But on his return, the British government abandoned him and he even had to pay for his way home. Yusuf never received the compensation he deserved and despite years of campaigning, died before he could get justice.

SKIN COLOUR

Now pressure is mounting on the UK government to compensate and apologise to Britain’s last surviving African veterans after three Labour Party front benchers called for an acknowledgment of the systematic discrimination of colonial-era troops. They also want an investigation into the matter, a formal apology and paid compensation to the survivors.

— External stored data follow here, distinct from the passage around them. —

Calculated properties

LAK predicts that Nb5GaSn2 intermetallic in I4/mcm, #140 (DFT-r2SCAN optimised crystal structure) has an areal ballistic conductance for transport normal to the (001) plane of 0.406 ×10¹⁵ S/m², an areal ballistic conductance for transport normal to the (100) plane of 0.281 ×10¹⁵ S/m², an areal ballistic conductance for transport normal to the (110) plane of 0.283 ×10¹⁵ S/m², an areal ballistic conductance for transport normal to the (101) plane of 0.399 ×10¹⁵ S/m² and an areal ballistic conductance for transport normal to the (111) plane of 0.386 ×10¹⁵ S/m².
RPBE gives W (remark: not checked against measurements) an areal ballistic conductance for transport normal to the (001) plane of 0.896 ×10¹⁵ S/m², an areal ballistic conductance for transport normal to the (110) plane of 0.818 ×10¹⁵ S/m², an areal ballistic conductance for transport normal to the (111) plane of 0.859 ×10¹⁵ S/m² and a ballistic conductance per area, mean over all planes of 0.858 ×10¹⁵ S/m².
LAK predicts that LaRhIn5 in P4/mmm (r2SCAN structure) has an areal ballistic conductance for transport normal to the (001) plane of 0.308 ×10¹⁵ S/m², an areal ballistic conductance for transport normal to the (100) plane of 0.390 ×10¹⁵ S/m², an areal ballistic conductance for transport normal to the (110) plane of 0.424 ×10¹⁵ S/m², an areal ballistic conductance for transport normal to the (101) plane of 0.383 ×10¹⁵ S/m² and an areal ballistic conductance for transport normal to the (111) plane of 0.405 ×10¹⁵ S/m².
DFT-PBEsol gives SrPdTl2 intermetallic in Cmcm, #63 (r2SCAN cell and atomic positions, with b > c > a) an areal ballistic conductance for transport normal to the (001) plane of 0.454 ×10¹⁵ S/m², an areal ballistic conductance for transport normal to the (100) plane of 0.535 ×10¹⁵ S/m², an areal ballistic conductance for transport normal to the (010) plane of 0.413 ×10¹⁵ S/m², an areal ballistic conductance for transport normal to the (110) plane of 0.526 ×10¹⁵ S/m², an areal ballistic conductance for transport normal to the (101) plane of 0.513 ×10¹⁵ S/m² and an areal ballistic conductance for transport normal to the (011) plane of 0.467 ×10¹⁵ S/m².
DFT-PBEsol predicts that InBi intermetallic in P4/nmm, #129 (DFT-r2SCAN optimised crystal structure) (remark: without dispersion, so weakly bound layers or chains may lie too far apart) has an areal ballistic conductance for transport normal to the (001) plane of 0.198 ×10¹⁵ S/m², an areal ballistic conductance for transport normal to the (100) plane of 0.240 ×10¹⁵ S/m², an areal ballistic conductance for transport normal to the (110) plane of 0.257 ×10¹⁵ S/m², an areal ballistic conductance for transport normal to the (101) plane of 0.232 ×10¹⁵ S/m² and an areal ballistic conductance for transport normal to the (111) plane of 0.253 ×10¹⁵ S/m².
DFT-HSE06 predicts that BaAg in Pnma (r2SCAN structure, axes b < c < a) has an areal ballistic conductance for transport normal to the (001) plane of 0.248 ×10¹⁵ S/m², an areal ballistic conductance for transport normal to the (100) plane of 0.248 ×10¹⁵ S/m², an areal ballistic conductance for transport normal to the (010) plane of 0.284 ×10¹⁵ S/m², an areal ballistic conductance for transport normal to the (110) plane of 0.291 ×10¹⁵ S/m², an areal ballistic conductance for transport normal to the (101) plane of 0.255 ×10¹⁵ S/m² and an areal ballistic conductance for transport normal to the (011) plane of 0.280 ×10¹⁵ S/m².
DFT-PBEsol gives TiNiSi-type LaPtSn in Pnma (r2SCAN structure, axes b < a < c) an areal ballistic conductance for transport normal to the (001) plane of 0.293 ×10¹⁵ S/m², an areal ballistic conductance for transport normal to the (100) plane of 0.330 ×10¹⁵ S/m², an areal ballistic conductance for transport normal to the (010) plane of 0.483 ×10¹⁵ S/m², an areal ballistic conductance for transport normal to the (110) plane of 0.442 ×10¹⁵ S/m², an areal ballistic conductance for transport normal to the (101) plane of 0.324 ×10¹⁵ S/m² and an areal ballistic conductance for transport normal to the (011) plane of 0.453 ×10¹⁵ S/m².
r²SCAN+SOC gives the lutetium osmium boride LuOsB2 in Pnma, #62 (r2SCAN-relaxed structure, b < a < c) an areal ballistic conductance for transport normal to the (001) plane of 0.164 ×10¹⁵ S/m², an areal ballistic conductance for transport normal to the (100) plane of 0.164 ×10¹⁵ S/m², an areal ballistic conductance for transport normal to the (010) plane of 0.165 ×10¹⁵ S/m², an areal ballistic conductance for transport normal to the (110) plane of 0.173 ×10¹⁵ S/m², an areal ballistic conductance for transport normal to the (101) plane of 0.165 ×10¹⁵ S/m² and an areal ballistic conductance for transport normal to the (011) plane of 0.166 ×10¹⁵ S/m².
DFT-PBEsol gives Sc2Ir5SiB2 in P4/mbm (r2SCAN structure) an areal ballistic conductance for transport normal to the (001) plane of 0.567 ×10¹⁵ S/m², an areal ballistic conductance for transport normal to the (100) plane of 0.171 ×10¹⁵ S/m², an areal ballistic conductance for transport normal to the (110) plane of 0.171 ×10¹⁵ S/m², an areal ballistic conductance for transport normal to the (101) plane of 0.537 ×10¹⁵ S/m² and an areal ballistic conductance for transport normal to the (111) plane of 0.512 ×10¹⁵ S/m².
RPBE gives the ruthenium antimonide RuSb in Pnma, #62 (remark: not checked against measurements) an areal ballistic conductance for transport normal to the (111) plane of 0.664 ×10¹⁵ S/m² and a ballistic conductance per area, mean over all planes of 0.609 ×10¹⁵ S/m².
r²SCAN+SOC predicts that RuAl6 intermetallic in Cmcm, #63 (r2SCAN-relaxed structure, b < a < c) has an areal ballistic conductance for transport normal to the (001) plane of 0.316 ×10¹⁵ S/m², an areal ballistic conductance for transport normal to the (100) plane of 0.161 ×10¹⁵ S/m², an areal ballistic conductance for transport normal to the (010) plane of 0.374 ×10¹⁵ S/m², an areal ballistic conductance for transport normal to the (110) plane of 0.305 ×10¹⁵ S/m², an areal ballistic conductance for transport normal to the (101) plane of 0.250 ×10¹⁵ S/m² and an areal ballistic conductance for transport normal to the (011) plane of 0.368 ×10¹⁵ S/m².
DFT-r2SCAN predicts that ZrGa intermetallic in I41/amd, #141 (DFT-r2SCAN optimised crystal structure) has an areal ballistic conductance for transport normal to the (001) plane of 0.219 ×10¹⁵ S/m², an areal ballistic conductance for transport normal to the (100) plane of 0.449 ×10¹⁵ S/m², an areal ballistic conductance for transport normal to the (110) plane of 0.424 ×10¹⁵ S/m², an areal ballistic conductance for transport normal to the (101) plane of 0.443 ×10¹⁵ S/m² and an areal ballistic conductance for transport normal to the (111) plane of 0.422 ×10¹⁵ S/m².
DFT-PBEsol gives the palladium tin phosphide Pd5SnP in P4/mmm, #123 (DFT-r2SCAN optimised crystal structure) an areal ballistic conductance for transport normal to the (001) plane of 0.530 ×10¹⁵ S/m², an areal ballistic conductance for transport normal to the (100) plane of 0.464 ×10¹⁵ S/m², an areal ballistic conductance for transport normal to the (110) plane of 0.523 ×10¹⁵ S/m², an areal ballistic conductance for transport normal to the (101) plane of 0.496 ×10¹⁵ S/m² and an areal ballistic conductance for transport normal to the (111) plane of 0.511 ×10¹⁵ S/m².
r²SCAN+SOC gives the hafnium copper silicide HfCuSi in Pnma, #62 (r2SCAN-relaxed structure, b < a < c) an areal ballistic conductance for transport normal to the (001) plane of 0.334 ×10¹⁵ S/m², an areal ballistic conductance for transport normal to the (100) plane of 0.468 ×10¹⁵ S/m², an areal ballistic conductance for transport normal to the (010) plane of 0.370 ×10¹⁵ S/m², an areal ballistic conductance for transport normal to the (110) plane of 0.392 ×10¹⁵ S/m², an areal ballistic conductance for transport normal to the (101) plane of 0.436 ×10¹⁵ S/m² and an areal ballistic conductance for transport normal to the (011) plane of 0.367 ×10¹⁵ S/m².
r²SCAN+SOC predicts that the barium zinc silicide BaZnSi in P63/mmc, #194 (DFT-r2SCAN optimised crystal structure) has an areal ballistic conductance for transport normal to the (0001) plane of 0.0774 ×10¹⁵ S/m², an areal ballistic conductance for transport normal to the (10-10) plane of 0.152 ×10¹⁵ S/m², an areal ballistic conductance for transport normal to the (11-20) plane of 0.152 ×10¹⁵ S/m² and an areal ballistic conductance for transport normal to the (10-11) plane of 0.146 ×10¹⁵ S/m².
LAK predicts that LaPtGa in Pnma (r2SCAN structure, axes b < a < c) has an areal ballistic conductance for transport normal to the (111) plane of 0.337 ×10¹⁵ S/m².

The letter from Labour’s front bench said that there would be “righteous anger and concern among the British public at these latest revelations, and also a sense of urgency — given the age and relatively small number of surviving veterans affected — that they should receive at least a thorough investigation and acknowledgment into their unfair treatment, a formal apology, and if feasible, financial compensation, before it is too late.”

“When we look back at posters celebrating the joint service of men from the Empire and Commonwealth during the Second World War, each of them willing to fight and die to save civilisation from fascism, we see Black, White and Asian marching in step under the banner ‘Together’.

“All these years later, it is an unutterable disgrace to discover that the reward for that brave service was callously calibrated according to the colour of those soldiers’ skin,” the letter said.

OWED APOLOGY

“They beat us,” said Eusebio, who served in Britain’s Burma campaign against the Japanese. “They beat us a lot. Our bodies became so swollen from the beatings. They would beat us and slap us until you accepted everything you were being told. And you couldn’t answer back. Who would you speak to? They were your commanders.”

Shadow Foreign Secretary Emily Thornberry told The Guardian:

“These servicemen and their families are owed an acknowledgment and apology for the way they were treated, but those few veterans who are still alive today are also owed a financial debt which must now be paid.

“Sadly, that compensation will come too late for tens of thousands of their contemporaries, but at least in death, they too will finally have justice.”